Which brings me to the not-so-good news: I think all those times my mother wished I would have a daughter just like me (and never because I'd done something good, mind you) have finally taken effect.
Baby M absolutely, positively refuses to wear her jacket. She won't even try it on.
DH tried to get me to see reason. "It's summer. It's hot out. Of course she doesn't want to wear a heavy wool jacket." But I know better.
When I was a kid, my mom sewed most of my clothes herself. I had cute little handmade pinafores, which she even took the time to get me to draw on in crayon and then iron the drawings in permanently -- a real mother/daughter project if ever there was one. I had handmade pants, handmade tops, even -- I kid you not -- a hand-crocheted bikini.

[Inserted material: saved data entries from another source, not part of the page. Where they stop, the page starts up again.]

Task: estimate the ML-HSE06 on a learned potential's paths result for Au migration by the vacancy mechanism in Pb3BiAuSeS4 [Cm] (charge: 1, path: the easiest).
Answer: migration energy barrier 0.97 eV

Q: What does ML-HSE06 on a learned potential's paths give for Sr vacancy diffusion in tetragonal SrCuGe₄O₁₀ [P4/ncc] (ion charge: 2, path: the easiest)?
A: The migration energy barrier is 2.89 eV.

Task: estimate the ML-r²SCAN on a learned potential's paths result for diffusion of interstitial Ba in hexagonal BaZrSe₃ [P6₃] (ion charge: 2, path: the easiest).
Answer: migration energy barrier 0.89 eV

Q: What does ML-HSE06 on a learned potential's paths give for O migration by the vacancy mechanism in SeO2 [P41212] (charge: 3, path: the easiest)?
A: The migration energy barrier is 0.55 eV.

Q: What does ML-HSE06 on a learned potential's paths give for Mg vacancy diffusion in rhombohedral MgMnSe₂ [R3̄m] (ion charge: 2, path: the easiest)?
A: The migration energy barrier is 0.91 eV.

Task: estimate the ML-r²SCAN on a learned potential's paths result for C vacancy diffusion in hexagonal MnC₂ [P6/mmm] (path: the easiest).
Answer: migration energy barrier 1.17 eV

Task: estimate the ML-r²SCAN on a learned potential's paths result for Fe migration by the vacancy mechanism in Fe6Si5 [Ibam] (path: the easiest).
Answer: migration energy barrier 1.66 eV

Task: estimate the ML-HSE06 on a learned potential's paths result for Sr migration by the interstitial mechanism in Ba2SrWN4 [Fddd] (charge: 2, path: the easiest).
Answer: migration energy barrier 0.58 eV

Task: estimate the ML-r²SCAN+rVV10 on a learned potential's paths result for Sr vacancy diffusion in monoclinic Sr₂YBiSe₅ [Cm] (ion charge: 3, path: the easiest).
Answer: migration energy barrier 1.20 eV

Q: What does ML-HSE06 on a learned potential's paths give for Ni vacancy diffusion in monoclinic Ni₂MnTi₂O₈ [C2/c] (ion charge: 2, path: the easiest)?
A: The migration energy barrier is 1.37 eV.

Q: What does ML-r²SCAN+rVV10 on a learned potential's paths give for S vacancy diffusion in orthorhombic Cu₂NiS₃ [Pbam] (ion charge: -2, path: the easiest)?
A: The migration energy barrier is 0.85 eV.

Task: estimate the ML-HSE06 on a learned potential's paths result for Hg vacancy diffusion in trigonal HgS [P3₂21] (ion charge: 2, path: the easiest).
Answer: migration energy barrier 0.65 eV

Q: What does ML-HSE06 on a learned potential's paths give for Ca vacancy diffusion in B3 CaS (ion charge: 2, path: the easiest)?
A: The migration energy barrier is 0.77 eV.

Q: What does ML-r²SCAN on a learned potential's paths give for Sc migration by the vacancy mechanism in ScInO3 [Ibca] (charge: 3, path: the easiest)?
A: The migration energy barrier is 2.36 eV.

Task: estimate the ML-r²SCAN+rVV10 on a learned potential's paths result for Th vacancy diffusion in orthorhombic Nd₂ThS₅ [Pnma] (ion charge: 2, path: the easiest).
Answer: migration energy barrier 1.94 eV

Q: What does ML-r²SCAN on a learned potential's paths give for Mo migration by the interstitial mechanism in Mo26Sb [Im-3m] (path: the easiest)?
A: The migration energy barrier is 0.31 eV.

Q: What does ML-r²SCAN+U on a learned potential's paths give for O vacancy diffusion in rhombohedral BaSr₂Sc₈CoO₁₉ [R3̄m] (ion charge: -2, path: the easiest)?
A: The migration energy barrier is 1.02 eV.

Task: estimate the ML-HSE06 on a learned potential's paths result for Zn migration by the interstitial mechanism in Zn4ScGaO7 [P63/mmc] (charge: 2, path: the easiest).
Answer: migration energy barrier 0.76 eV

Q: What does ML-r²SCAN+rVV10 on a learned potential's paths give for O migration by the vacancy mechanism in Mo3O4 [P21/c] (charge: -2, path: the easiest)?
A: The migration energy barrier is 1.45 eV.

Q: What does ML-r²SCAN on a learned potential's paths give for diffusion of interstitial Hg in orthorhombic ScNiHg [Pnma] (path: the easiest)?
A: The migration energy barrier is 0.23 eV.

Q: What does ML-r²SCAN on a learned potential's paths give for Pd vacancy diffusion in hexagonal WPd₇ [P6̄m2] (path: the easiest)?
A: The migration energy barrier is 1.00 eV.

Q: What does ML-HSE06 on a learned potential's paths give for Ta vacancy diffusion in tetragonal Ta₂O₅ [P4₂/mmc] (ion charge: 2, path: the easiest)?
A: The migration energy barrier is 2.37 eV.

Q: What does ML-r²SCAN+rVV10 on a learned potential's paths give for Bi vacancy diffusion in rhombohedral Y₃Bi [R3̄m] (path: the easiest)?
A: The migration energy barrier is 1.81 eV.

Q: What does ML-r²SCAN on a learned potential's paths give for Fe vacancy diffusion in orthorhombic Fe₃NiP₂ [Pmm2] (path: the easiest)?
A: The migration energy barrier is 1.49 eV.

Task: estimate the ML-r²SCAN on a learned potential's paths result for La vacancy diffusion in tetragonal LiLaC [P4/mmm] (path: the easiest).
Answer: migration energy barrier 1.01 eV

Q: What does ML-r²SCAN+rVV10 on a learned potential's paths give for B migration by the vacancy mechanism in Si3BAs5 [C2/m] (path: the easiest)?
A: The migration energy barrier is 1.90 eV.

Q: What does ML-HSE06 on a learned potential's paths give for Zn vacancy diffusion in monoclinic BaSr₄Zn₃Hg₂TeS₉ [P2₁/c] (ion charge: 2, path: the easiest)?
A: The migration energy barrier is 1.31 eV.

Task: estimate the ML-r²SCAN on a learned potential's paths result for diffusion of interstitial Sr in orthorhombic Sr₂Ca₂Zn₂Si₂C [Amm2] (path: the easiest).
Answer: migration energy barrier 0.42 eV

Q: What does ML-r²SCAN on a learned potential's paths give for Ra migration by the vacancy mechanism in Ra(N3)2 [Fddd] (charge: 2, path: the easiest)?
A: The migration energy barrier is 1.50 eV.

Q: What does ML-r²SCAN on a learned potential's paths give for Mg vacancy diffusion in cubic Mg₇Ag [Fm3̄m] (path: the easiest)?
A: The migration energy barrier is 0.39 eV.

Q: What does ML-r²SCAN on a learned potential's paths give for diffusion of interstitial La in monoclinic La₂Pt₂Al [C2/c] (path: the easiest)?
A: The migration energy barrier is 0.51 eV.

Q: What does ML-r²SCAN on a learned potential's paths give for Pt vacancy diffusion in orthorhombic Sc₁₂Cu₅Ag₅Pt₂ [Cmmm] (path: the easiest)?
A: The migration energy barrier is 2.18 eV.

Mom made my clothes for many reasons. She was a trained seamstress. She loved playing dress-up with her sole little girl (when she was pregnant with me, she prayed for a girl because the clothes were so much cuter than for boys). Coming from a sewing family, she already had a large supply of fabric in the house. I'm sure it was cheaper to make my clothes (considering she only used fabric she already had) than to buy them new in the stores. But, underneath all of that, I'm sure she also made my clothes as a tangible expression of her love. What more loving thing is there than to clothe your child in a garment of your own making?
It was the zebra pants that did it.
I must have been in the fourth grade. I had worn the cute pinafores and crocheted bikini, but I had also worn the weird, 70's-era bell-bottoms made from gold flowered fabric that must have started its life as some sort of bizarre upholstery. The clothes that fit perfectly and never wore out but always stood out wherever I was and whatever I did. No one else in school wore clothes like I did. No. One. And when one day my mother produced a white pair of pants with great, big zebras printed all over them, I finally blurted out, "Can't I just wear jeans like everybody else?"
And that was how I got my first pair of jeans. And, I'm sure, broke my mother's heart, although I don't remember her showing any upset when I rebelled against the black-and-white bizarro-pants she'd made in all good faith and with all the good intentions in the world.
And now at age two -- two! -- my daughter is making my mother's fondest wish come true. She's refusing to wear the clothing I lovingly made for her with my own two hands.
She didn't even wait for the zebra pants.